EXECUTIVE MANSION, January 27, 1887.
To the Senate:
I hereby return without approval Senate bill No. 2173, entitled “An act granting a pension to Benjamin Obekiah.”
This bill directs that the beneficiary named therein be placed upon the pension roll, “subject to the provisions and limitations of the pension laws.”
In July, 1886, the person named in this bill was placed upon the pension roll at a rate determined upon by the Pension Bureau, pursuant to the provisions and limitations of the pension laws; and it is entirely certain that the special act now presented to me would give the claimant no new rights or additional benefits.
GROVER CLEVELAND.
EXECUTIVE MANSION, January 27, 1887.
To the Senate:
I herewith return without approval Senate bill No. 127, entitled “An act for the relief of H.K. Belding.”

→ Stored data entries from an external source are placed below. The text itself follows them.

Output of a DFT surrogate for known or invented materials:

compound & symmetry & functional & remark & result \\
\hline
trigonal Y$_3$RhO$_2$ & P$\bar{3}$m1 & ML-r²SCAN & - & bulk modulus B 125 GPa \\
monoclinic SrGeI$_4$ & C2/m & ML-r²SCAN+rVV10 & - & formation enthalpy -1.11 eV atom⁻¹ \\
amorphous Mo73Ga27 oxide & - & ML-r²SCAN+rVV10 & a learned potential made the glass & ΔE$_f$ -2.22 eV atom⁻¹ \\
P42/mnm MoO2(101) on P63mc PbI2(0001) [4H polytype] & - & ML-r²SCAN+rVV10 & this method failed a lab check & interfacial work of separation 0.40 J/m² \\
amorphous B44C53Si3 at 2.987 g/cm³ & - & ML-r²SCAN+rVV10 & a learned potential made the glass & ΔE$_f$ 0.44 eV atom⁻¹ \\
tetragonal Ti$_4$Ga$_5$B$_{32}$As$_{15}$ & P$\bar{4}$m2 & ML-r²SCAN & - & shear modulus μ 115 GPa \\
amorphous Si$_{24.4}$Al$_{12}$O$_{57.2}$N$_{6.4}$ & - & ML-HSE06 & a learned potential made the glass & estimated E$_g$ (with band tails) 5.08 eV \\
CoRh2Se4 & C2/m & ML-HSE06 & - & estimated band gap 0.22 eV \\
Rh (100)/1L ZrNCl & - & ML-r²SCAN+rVV10 & - & unrelaxed W$_{sep}$ 0.54 J/m² \\
amorphous Zr59Y26H15 at 2.401 g/cm³ & - & ML-r²SCAN+rVV10 & a learned potential made the glass & ΔE$_f$ 0.03 eV atom⁻¹ \\
Al$_{0.8}$B$_{0.2}$O$_{1.5}$/Si interface & - & ML-r²SCAN with hybrid band edges & a learned potential made the glass; this method failed a lab check & conduction-band offset (Al$_{0.8}$B$_{0.2}$O$_{1.5}$ minus Si) 1.84 eV \\
triclinic C$_9$H$_{14}$ZnF$_3$O$_3$S & P$\bar{1}$ & ML-r²SCAN+rVV10 & - & conduction-band effective mass 7.1 m₀ \\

# ML estimates

[an ML model of the study of a defect (r²SCAN+rVV10, against HSE06's band edges)] tetragonal AgCuInGaTe4 (I-4), interstitial H (H_i) (remark: further charges may be stable): ΔHf of the defect at EF = E_VBM + Eg/2 in its most favorable growth limit = 1.88 eV
[ML-r²SCAN with HSE06 band edges] BAs (R-3m), interstitial H, in the growth that favours it most (remark: further charges may be stable): defect formation energy E^f for a mid-gap Fermi level = 2.59 eV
Estimates from a network trained on simulations for materials that may not exist (not first-principles results):

At the ML-r2SCAN+rVV10 with HSE06 band edges level, the interface between K(110) and fluorite-structured CeO$_{2}$(111) shows an electron barrier of 0.67 eV.
At the ML-r2SCAN+rVV10 level, amorphous Si93O7 at 2.382 g/cm³ (remark: a learned potential made the glass) shows a Young's modulus of 116 GPa.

| Formula | Space group | Functional | Mean lattice thermal conductivity with one isotope of each element at 300 K by the Boltzmann equation in r2SCAN [W/(m K)] |
|---|---|---|---|
| monoclinic GaSc3Na4Si8O24 | P2, no. 3 | ML-r2SCAN meta-GGA | 3.7 |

Compound; Symmetry; Case; Functional; Remark; Result
Rh(001) on TiB(210) (FeB structure); -; -; ML-r2SCAN+rVV10; this method failed a lab check; work of separation 5.47 J/m²
CNAS (Ca3Al3NbSi2O14); -; lithium incorporated on the calcium sublattice; ML-HSE06; further charges may be stable; transition level above valence band (+1/0) 0.28 eV
H8 Li6 Ru1; Fm-3m; T = 300 K; ML-r2SCAN+rVV10; -; isotopically pure lattice thermal conductivity 5.6 W/(m K)
Cu2 Er8 S3 Te3(11-20) surface; P-31m; -; ML-r2SCAN; -; work function 3.13 eV
a-Hf0.45Si0.43Al0.12O1.94; -; -; ML-r2SCAN with HSE06's shift; "a learned potential made the glass; this method failed a lab check"; estimated Tauc gap 5.97 eV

This bill directs the sum of $1,566 to be paid to the said H.K. Belding “for carrying the mails of the United States between the years 1858 and 1862.”

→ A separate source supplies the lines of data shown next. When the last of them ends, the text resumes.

La3Rh2 [R-3] by ML-r2SCAN => G-modulus 12.5 GPa
NbMnRh14 [P3m1] by ML-r2SCAN => G-modulus 131 GPa
K2NiF4-type K2MnF4 by ML-r2SCAN+U => G-modulus 20.7 GPa
VCr3Zn [Cm] by ML-r2SCAN => G-modulus 77 GPa
Ca2Ge [P4_2/m] by ML-r2SCAN => G-modulus 22.0 GPa
NiBr2 [R-3m] by ML-r2SCAN+rVV10 => G-modulus 15.7 GPa
MnCu2GeTeSe3 [P1] by ML-r2SCAN => G-modulus 23.4 GPa
La8Pd9Se12 [I-42d] by ML-r2SCAN => G-modulus 28.1 GPa
BaSrH2BrClO2 [P6_3mc] by ML-r2SCAN => G-modulus 13.4 GPa
Ba8CaP6 [R-3] by ML-r2SCAN+rVV10 => G-modulus 13.8 GPa
Zr4ScSbP3 [P-62m] by ML-r2SCAN+rVV10 => G-modulus 72 GPa
LuMgHf2N4 [Imma] by ML-r2SCAN => G-modulus 171 GPa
Values estimated by a neural network for possibly hypothetical materials

Formula & Space group & Functional & Remark & Result \\
\hline
junction between InGaAs (87.5% In) and InGaAs (50% In), (001) orientation, at the in-plane lattice constant of In0.6875Al0.3125As & - & ML-HSE06 with spin–orbit coupling & - & predicted energy gap of In0.875Ga0.125As 0.35 eV \\
non-crystalline 73.1ZnO–14.3Al2O3–5.7WO3–6.9MgO (mol%) & - & ML-r2SCAN+rVV10 & a learned potential made the glass & average number of nearest neighbors per cation 4.3 \\
Al3SnGeSb3 & No. 160 & ML-DFT-r2SCAN & - & tensile modulus 84 GPa \\
P4/mbm V3B2 (100)/Pm-3m BaZrO3 (100) stack & - & ML-r2SCAN+rVV10 & - & shortest interatomic distance across the interface 1.9 Å \\
Rb2Si3O7 & No. 166 & ML-r2SCAN shifted to the HSE06 gap & - & RI at 589 nm (polarization ⊥ c) 1.7 \\
RbIF2 & R-3m & ML-r2SCAN shifted to the HSE06 gap & - & RI at 589 nm (polarization ⊥ c) 1.5 \\
AgAl2O4 & No. 82 & ML-r2SCAN+rVV10 & - & v_t 2.7 km/s \\
In5As3S3 & No. 25 & ML-r2SCAN+rVV10 & - & phonon free energy at 50 K 30 meV/atom \\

* monolayer MoTe2 contacted by Fe(100): ML-r²SCAN+rVV10 with HSE06 band edges (remark: this method failed a lab check) electron Schottky barrier 0.48 eV
* Ti(0001)/Hf-ended orthorhombic perovskite-type SrHfO3(101): ML-r²SCAN+rVV10 (remark: this method failed a lab check) interfacial work of separation 2.25 J/m2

In April, 1858, a contract was awarded to the said Belding for carrying the mails from Brownsville, Minn., to Carimona, in the same State, a distance of 63 miles, and return, three times a week, for the sum of $1,800 per annum, said service to begin on the 1st day of July, 1858, and to terminate on the 30th day of June, 1862. This contract contained a provision that the Post-Office Department might discontinue the service in whole or in part, allowing to the contractor one month’s extra pay therefor.
On May 9, 1859, in consequence of a failure on the part of the Congress to make the necessary appropriation, a general reduction of mail service was ordered, and the service under the contract with the claimant was reduced to two trips per week from May 10, 1859, instead of three, as stipulated in the contract, and a deduction of one-third of the annual sum to be paid by the contract was made for such reduced service; and thereupon one month’s extra pay was allowed and paid the contractor on account of said reduction.
It is conceded that payment was made in full according to the terms of the contract up to the 10th day of May, 1859, but it is claimed that notwithstanding the reduction of the service to two trips per week and the receipt by the contractor of one month’s extra pay by reason thereof, he continued to perform the full service of three trips per week from the 10th day of May, 1859, to the 30th day of September, 1860, being seventeen months.